Thanks for your help.
Sara
Paul (#2),
When it comes to interpretation of chart technicals there is no right or wrong. It is a matter of what works best for you once you have mastered the mathematics of the indicators and viewed dozens and eventually thousands of charts. For me, the 4 parameters I have set forth in my books and DVDs work best. No one parameter is conclusive. They form a mosaic that leads me to a conclusion. When the chart pattern is bullish with all confirming indicators and a positive market tone I get more aggressive and write out-of-the-money strikes on high beta stocks. When the technicals are mixed and market tone is mixed to negative, I am much more conservative and sell in-the-money strikes on low beta stocks. Bottom line: MACD and the stochastic oscillator are (each) only one of several indicators that form my ultimate decisions.
Alan
Premium Members,
The Weekly Report has been uploaded to the Premium Member website.
Best,
Barry and the BCI Team
To our members:
When viewing the report that Barry recently uploaded to the premium site you will see 70 stocks on our running list. This is a bit more than the 40-60 I allude to in my books and DVDs. However, of these 70, 19 are not eligible for the October contracts due to the upcoming earnings reports. Of the remaining 51, 31 are in “bold” and represent the “best of the best” as of 9-16-11. When you see an extensive list like this it is a product of the fact that we now screen thousands of stocks in our database and the market conditions have recently been bullish.
Alan
Sara (#3),
When you see the note “Chart less than 1 year” it means that the IPO (initial public offering) occured less than 1 year ago. Some investors prefer to trade stocks that have a longer history of trading on the markets and we want to provide that information to our members.
Alan
Premium Members,
A revised report has been uploaded to the Premium Member website.

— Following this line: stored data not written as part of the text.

{"compound": "CuGa2/cadmium sulfide (0001) contact", "method": "ML-r2SCAN with HSE06 band edges", "remark": "this method failed a lab check", "Schottky barrier to the conduction band [eV]": 0.22}
{"compound": "gadolinium/cadmium telluride (110) contact", "method": "ML-DFT-r2SCAN", "interfacial energy γ [J m-2]": -2.14}
{"compound": "film of platinum (111) on disilicon dinitride oxide (010)", "method": "ML-r2SCAN+rVV10 with HSE06 band edges", "Schottky barrier to the conduction band [eV]": 4.69}
{"compound": "tetragonal tungsten disilicide (001)/cubic actinium dihydride (110) junction", "method": "ML-r2SCAN+rVV10", "remark": "this method failed a lab check", "work of separation [J m-2]": 2.10}
{"compound": "Pd4Mg9Y3La4 (214) surface", "space_group": "No. 123", "method": "ML-DFT-r2SCAN", "workfunction [eV]": 3.22}
{"compound": "Ga2MnCr3 (110) surface", "space_group": "No. 99", "method": "ML-RPBE", "nitrogen adsorption energy calculated with the RPBE functional [eV]": -0.61}
{"compound": "Al6Zn3SiP4Se8 (103) surface", "space_group": "No. 121", "method": "ML-DFT-r2SCAN", "surface energy per unit area [J m-2]": 0.77}
{"compound": "Ba2MgMo4O22Se4", "space_group": "No. 1", "method": "ML-r2SCAN+U", "electron effective mass [m_e]": 11.3}
{"compound": "In0.5625Al0.3125Ga0.125P/Al0.25Ga0.75As on InP(110)", "method": "ML-HSE06 with spin–orbit coupling", "remark": "this method failed a lab check", "VBM of In0.5625Al0.3125Ga0.125P relative to Al0.25Ga0.75As [eV]": -0.48}
{"compound": "GeAs2Se5", "space_group": "No. 4", "method": "ML-DFT-r2SCAN", "high-frequency relative permittivity": 7.10}
{"compound": "Tb2BaO4", "space_group": "No. 63", "method": "ML-DFT-r2SCAN", "remark": "without LO-TO splitting", "highest optical phonon frequency at Γ [cm^-1]": 574}
{"compound": "Aurivillius-phase Ta2Bi2CaO9", "space_group": "No. 36", "system": "Bi-on-Ca antisite defect (BiCa), at the defect's most favorable μ limit", "method": "ML-r2SCAN with HSE06 band edges", "remark": "further charges may be stable", "defect formation energy at mid-gap [eV]": -0.67}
Neural-network predictions for materials that may not exist (not first-principles results)

compound	space group	case	functional	ionization potential [eV]
Mg₃P₃Y (010)	C2/m	-	ML-r2SCAN	4.6
FO₅RbU₂ (112)	P4/mmm	-	ML-r²SCAN+U	4.4
Ba2NiWO6	I4/m	(100) surface	ML-r2SCAN	5.6
BeMg2Te3	Cmce	(110) surface	ML-r²SCAN+rVV10	5.9
RbSbTe₂ (101̄4)	R3̄m	-	ML-r²SCAN+rVV10	4.4
B₂O₆PdSn (100)	P1̄	-	ML-r2SCAN	6.4
Cr₂O₉Sb₂Tl₂ (110)	P1̄	-	ML-r2SCAN	5.1
GeO₆S₂ (010)	P2₁/c	-	ML-r2SCAN	8.3
K3H6Se2SI3	Pmma	(001) surface	ML-r²SCAN+rVV10	5.7
Mn2SeS	P-6m2	(0001) surface	ML-r²SCAN+rVV10	5.7
Ba₃Hg₅Te₁₀Zn₂ (100)	I4̄m2	-	ML-r²SCAN+rVV10	5.0
O₇Rb₂Sc₄ (112̄0)	P3̄1m	-	ML-r2SCAN	4.5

Look for the report dated 09-16-11-REVA. We made slight edit…no impact on the results.
Barry and the BCI Team
What do you think about josb. It has 6 green circles and a scouter of 9? Good chart too.
Lori
Lori (#9),
JOSB is a retail stock that reports monthly same store sales. As a result, it is on Alan’s “Banned List.” Monthly same store sales can have the same impact as an earnings report…so retail stocks are not considered using the BCI methodology.
So…while any given retail stock that reports monthly same store sales may be a great stock, we don’t consider them in the system. There have been retail stocks considered in the past…even on the running list, but those stocks do not report same store sales.

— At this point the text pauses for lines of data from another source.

Estimates, from a fitted model

Columns: ML-estimated band gap [eV]; ML-estimated melting temperature T_m [kelvin]; ML-estimated volume per atom [Å³]; ML-estimated shear modulus [GPa]
Cu1.8Ag0.2ZnSnS4 (I-4) is 1.49 1300 20.2 28.7
MgLaPO is 2.11 2000 19.16 49.9
Fe3LiSe5 is 0.42 1000 20.6 14.4
Sr3Ho2As3.12P0.88S16 is 2.52 1100 24.1 17.8
Ba3Sb2(SO4)4 is 4.68 1100 15.23 21.0
Ga1.94In0.06Te3 is 1.12 1000 31.2 16.3
PbPTe3 (P21/c) is 0.88 870 31.4 11.9
Nb2PbTl2S6 is 0.86 1200 23.6 21.5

crystal & symmetry & system & method & remark & result \\
\hline
Bi1 C1 Ga1 O5 & P2$_{1}$2$_{1}$2$_{1}$ & - & ML-HSE06 & - & estimated band gap 5.17 eV \\
B4 C5 K4 N6 & Pbcn & - & ML-r2SCAN & - & hole effective mass 1.81 m₀ \\
C$_{10}$H$_{13}$NOSe & P$\bar{1}$ & - & ML-r2SCAN+rVV10 & - & electron effective mass m* 4.3 m₀ \\
Al1 Li2 O12 P3 Sr2 & P2$_{1}$/c & - & ML-r2SCAN & - & ε$_{s}$ 7.6 \\
Cs1 O8 S2 V1 & P$\bar{3}$ & (10$\bar{1}$0) slab, from the bulk band edges & ML-HSE06 & - & ionization energy 7.78 eV \\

I hope this clears up the question.
Best,
Barry
The link to the Blue Collar Article/Interview is now active:
http://shoestringventure.com/2011/09/19/take-charge-of-your-financial-future/
The BCI team
Thanks Barry. I forgot about that list of banned stocks.
Lori
Do you ever use these banned stocks after the monthly reports come out like you do with earnings reports?
Frank,
Good thought but this usually doesn’t work because the stats are usually released on the 1st Thursday of the month leaving only 2 weeks until expiration. See the list below for this years release dates.
Alan
I have mutual funds in my IRA accounts and writing calls in non-sheltered accounts. It just dawned on me that I should reverse this. Any thoughts on this will be graetly appreciated.
Roseann
Allan,
Do you have a rule for how to decide if a stock is too risky like your Taser example in your first book?
Thank you.
Stuart
Roseann (#15),
This is a question best answered by your tax advisor. I can make some general observations:
1- Passively managed mutual funds have minimal tax consequences.

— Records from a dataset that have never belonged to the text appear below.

Within ML-r2SCAN with HSE06's shift, amorphous Ta$_{0.79}$Ge$_{0.15}$La$_{0.06}$O$_{2.37}$ (remark: a learned potential made the glass; this method failed a lab check) is found to have an estimated Tauc bandgap E$_{g}$ of 4.8 eV.
amorphous Si$_{0.37}$Hf$_{0.35}$Al$_{0.28}$O$_{1.86}$ was studied in ML-r2SCAN with HSE06's shift (remark: a learned potential made the glass; this method failed a lab check), where its estimated Tauc bandgap E$_{g}$ equals 6.0 eV.
Within ML-r2SCAN with HSE06's shift, amorphous Nb50Cr23Te20Ti7 oxide (remark: a learned potential made the glass; this method failed a lab check) is found to have an estimated Tauc bandgap E$_{g}$ of 3.8 eV.
amorphous Ta66Hf18Zr16 oxide was studied in ML-r2SCAN with HSE06's shift (remark: a learned potential made the glass; this method failed a lab check), where its estimated Tauc bandgap E$_{g}$ equals 4.7 eV.
Within ML-r2SCAN with HSE06's shift, amorphous Al65La31Zr4 oxide (remark: a learned potential made the glass; this method failed a lab check) is found to have an estimated Tauc bandgap E$_{g}$ of 5.9 eV.
amorphous P$_{0.36}$Hf$_{0.33}$Te$_{0.31}$ was studied in ML-r2SCAN with HSE06's shift (remark: a learned potential made the glass; this method failed a lab check), where its estimated Tauc bandgap E$_{g}$ equals 1.6 eV.
Within ML-r2SCAN with HSE06's shift, amorphous As$_{0.55}$Se$_{0.34}$Ge$_{0.11}$ (remark: a learned potential made the glass; this method failed a lab check) is found to have an estimated Tauc bandgap E$_{g}$ of 1.2 eV.
amorphous Sr81La13B6 oxide was studied in ML-r2SCAN with HSE06's shift (remark: a learned potential made the glass; this method failed a lab check), where its estimated Tauc bandgap E$_{g}$ equals 4.0 eV.
Within ML-r2SCAN with HSE06's shift, amorphous Ge15Te68Se17 (remark: a learned potential made the glass; this method failed a lab check) is found to have an estimated Tauc bandgap E$_{g}$ of 0.7 eV.
amorphous Ta$_{0.69}$Si$_{0.16}$Ti$_{0.15}$O$_{2.34}$ was studied in ML-r2SCAN with HSE06's shift (remark: a learned potential made the glass; this method failed a lab check), where its estimated Tauc bandgap E$_{g}$ equals 4.5 eV.
amorphous Sb46Ge9Se45 was studied in ML-r2SCAN with HSE06's shift (remark: a learned potential made the glass; this method failed a lab check), where its estimated Tauc bandgap E$_{g}$ equals 0.7 eV.
Within ML-r2SCAN with HSE06's shift, amorphous Ge18Si46Se36 (remark: a learned potential made the glass; this method failed a lab check) is found to have an estimated Tauc bandgap E$_{g}$ of 1.3 eV.
Within ML-r2SCAN with HSE06's shift, amorphous Lu$_{0.48}$Ga$_{0.18}$Ti$_{0.18}$Al$_{0.16}$O$_{1.59}$ (remark: a learned potential made the glass; this method failed a lab check) is found to have an estimated Tauc bandgap E$_{g}$ of 4.5 eV.
amorphous Zr$_{0.65}$P$_{0.26}$Ga$_{0.09}$O$_{2.08}$ was studied in ML-r2SCAN with HSE06's shift (remark: a learned potential made the glass; this method failed a lab check), where its estimated Tauc bandgap E$_{g}$ equals 5.4 eV.
amorphous Ga$_{0.53}$Zr$_{0.17}$Si$_{0.17}$Zn$_{0.13}$O$_{1.6}$ was studied in ML-r2SCAN with HSE06's shift (remark: a learned potential made the glass; this method failed a lab check), where its estimated Tauc bandgap E$_{g}$ equals 4.4 eV.
Within ML-r2SCAN with HSE06's shift, amorphous Al64Si24Zr12 oxide (remark: a learned potential made the glass; this method failed a lab check) is found to have an estimated Tauc bandgap E$_{g}$ of 5.7 eV.
amorphous Se36Ga22S42 was studied in ML-r2SCAN with HSE06's shift (remark: a learned potential made the glass; this method failed a lab check), where its estimated Tauc bandgap E$_{g}$ equals 1.5 eV.
Within ML-r2SCAN with HSE06's shift, amorphous Te$_{0.53}$Sb$_{0.3}$Ge$_{0.17}$ (remark: a learned potential made the glass; this method failed a lab check) is found to have an estimated Tauc bandgap E$_{g}$ of 0.5 eV.
amorphous P$_{0.55}$Ga$_{0.45}$O$_{2.05}$ was studied in ML-r2SCAN with HSE06's shift (remark: a learned potential made the glass; this method failed a lab check), where its estimated Tauc bandgap E$_{g}$ equals 5.6 eV.
Within ML-r2SCAN with HSE06's shift, amorphous Se$_{0.56}$Te$_{0.29}$Ge$_{0.1}$In$_{0.05}$ (remark: a learned potential made the glass; this method failed a lab check) is found to have an estimated Tauc bandgap E$_{g}$ of 1.0 eV.
Within ML-r2SCAN with HSE06's shift, amorphous Al29Si28Sc27Mo16 oxide (remark: a learned potential made the glass; this method failed a lab check) is found to have an estimated Tauc bandgap E$_{g}$ of 4.3 eV.
amorphous Ni76Al24 oxynitride with 60% N was studied in ML-r2SCAN with HSE06's shift (remark: a learned potential made the glass; this method failed a lab check), where its estimated Tauc bandgap E$_{g}$ equals 2.9 eV.
amorphous Zr$_{0.51}$Ti$_{0.26}$Al$_{0.13}$Si$_{0.1}$O$_{1.94}$ was studied in ML-r2SCAN with HSE06's shift (remark: a learned potential made the glass; this method failed a lab check), where its estimated Tauc bandgap E$_{g}$ equals 4.4 eV.
amorphous Ti58Al32Ni10 oxide was studied in ML-r2SCAN with HSE06's shift (remark: a learned potential made the glass; this method failed a lab check), where its estimated Tauc bandgap E$_{g}$ equals 4.1 eV.
Within ML-r2SCAN with HSE06's shift, amorphous Ni76B18Si6 oxide (remark: a learned potential made the glass; this method failed a lab check) is found to have an estimated Tauc bandgap E$_{g}$ of 4.3 eV.
Within ML-r2SCAN with HSE06's shift, amorphous lanthanum calcium oxynitride (Ca/(La+Ca) = 0.28, N/(N+O) = 0.37) (remark: a learned potential made the glass; this method failed a lab check) is found to have an estimated Tauc bandgap E$_{g}$ of 2.7 eV.
Within ML-r2SCAN with HSE06's shift, amorphous Hf$_{0.85}$Sr$_{0.12}$Ta$_{0.03}$O$_{1.9}$ (remark: a learned potential made the glass; this method failed a lab check) is found to have an estimated Tauc bandgap E$_{g}$ of 5.4 eV.
Within ML-r2SCAN with HSE06's shift, amorphous Te$_{0.82}$Al$_{0.18}$ (remark: a learned potential made the glass; this method failed a lab check) is found to have an estimated Tauc bandgap E$_{g}$ of 0.7 eV.
Within ML-r2SCAN with HSE06's shift, amorphous Zr52Bi28Al20 oxide (remark: a learned potential made the glass; this method failed a lab check) is found to have an estimated Tauc bandgap E$_{g}$ of 4.0 eV.
Within ML-r2SCAN with HSE06's shift, amorphous La$_{0.53}$Si$_{0.47}$ (remark: a learned potential made the glass; this method failed a lab check) is found to have an estimated Tauc bandgap E$_{g}$ of 2.2 eV.
amorphous As$_{0.4}$K$_{0.32}$Sb$_{0.28}$ was studied in ML-r2SCAN with HSE06's shift (remark: a learned potential made the glass; this method failed a lab check), where its estimated Tauc bandgap E$_{g}$ equals 1.1 eV.
Within ML-r2SCAN with HSE06's shift, amorphous Al53Ta24Ti23 oxide (remark: a learned potential made the glass; this method failed a lab check) is found to have an estimated Tauc bandgap E$_{g}$ of 4.4 eV.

2- Covered call writing generates a monthly cash flow of (predominantly) short-term capital gains in non-sheltered accounts. I try to keep as many of my cc accounts in sheltered vehicles.
Your tax advsior should guide you in the direction that is best for your specific situation.
Alan
Alan,
Is” Exit Strategies” available on kindle? I didn’t see it on Amazon.com.
Fran
Roseann (#15),
First, keep in mind that your risk tolerance in an IRA account is lower than a non-retirement account. This is because you cannot REPLACE your losses with other funds. CC writing provides a better return than simply parking it in cash or a mutual fund, but choose the stocks carefully.
For non-retirement accounts the advice I give my clients is, “If you insist on earning 1/2% just to keep from paying extra taxes, you miss the entire point of making money.” If you have non-retirement funds you are willing to use for covered calls, by all means do so. keep in mind that the gains will generally be all short term, but if you can make $300 writing covered calls, instead of making $42 leaving the money in the bank, why wouldn’t you. It’s not how much you PAY, it’s how much you KEEP that matters.
My 2 cents worth.
Stuart (#16),
Since the option premium is greatly influenced by implied volatility (market anticipation of the stocks volatility during the option cycle) I will avoid most trades involving more than a 6% , 1-month return for an at-the-money strike. This is a guideline rather than a hard and fast rule.
Alan
Fran (#18),
“Exit Strategies…” is NOT in kindle format. The charts and graphs were not condusive to setting it up that way. My first book is available in kindle format as will be my upcoming third book.
Alan
BCI strategy help ( & real life example) – what are the guidelines on exiting a position (not the option, but the underlying stock)? Used 9/16 Weekly Stock Screener to select PPO. On 9/19 purchased 200 PPO at $67.23 and sold 1 contract @ 65 strike for $560 and 1 contract @ 70 strike for $290. Now it’s 3 days later and stock is at $58.21. 65 contract ask is 1.85 and 70 contract ask is .85. Do I bail out and buy back the contracts and sell at a loss? Or shouldn’t I give up so easily since the market is very volatile and a rebound is likely
Hi Marc,
I have that one also (but more contracts). The market has plummeted a huge amount so far the past two days and is dragging down all stocks and ETFs. The good news is that we are at the beginning of a 5-week cycle and there is a lot of time for recovery. If this were a decline specific to this one corporation I would definitely consider unwinding the entire position and using the cash in a new position with a different equity. Since this is an overall market issue the question is: do I want to stay in equities or turn to cash until the market calms. Only you can make that decision for yourself. I am happy to tell you what I do in scenarios like this one. I watch the option premium and act if the price meets the 20%/10% guidelines (see pages 18-19 of “Exit Strategies…”). If so, I institute an exit strategy and look to “hit a double” early in the cycle or “roll down” later in the cycle. Unwinding is a possibility if the stock is significantly underperforming the market.
The key is to stay calm and make all decisions non-emotional ones based on sound fundamental and technical principles along with common sense.
Expiration Friday is October 21st.
Alan
Premium members:
This week’s 6-page report of top-performing ETFs and analysis of ALL Select Sector Components has been uploaded to your premium site.
For your convenience, here is the link to login to the premium site:
http://www.thebluecollarinvestor.com/member/login.php
Not a premium member? Check out this link:
http://www.thebluecollarinvestor.com/membership.shtml
Alan and the BCI team
Alan,
How can we tell which months have 4 or 5 weeks in the option contract?
Thank you.
Lori
Lori,
The monthly option contracts expire on the third Friday of each month. The four week cycles are where the first of the following month is on a Friday. That makes expiration Friday the 15th. If the first of the month is on a Saturday the expiration Friday is the 21st.
So, just look a calendar, mark the third Fridays of the two months, and you will know the number of weeks for that particular option month.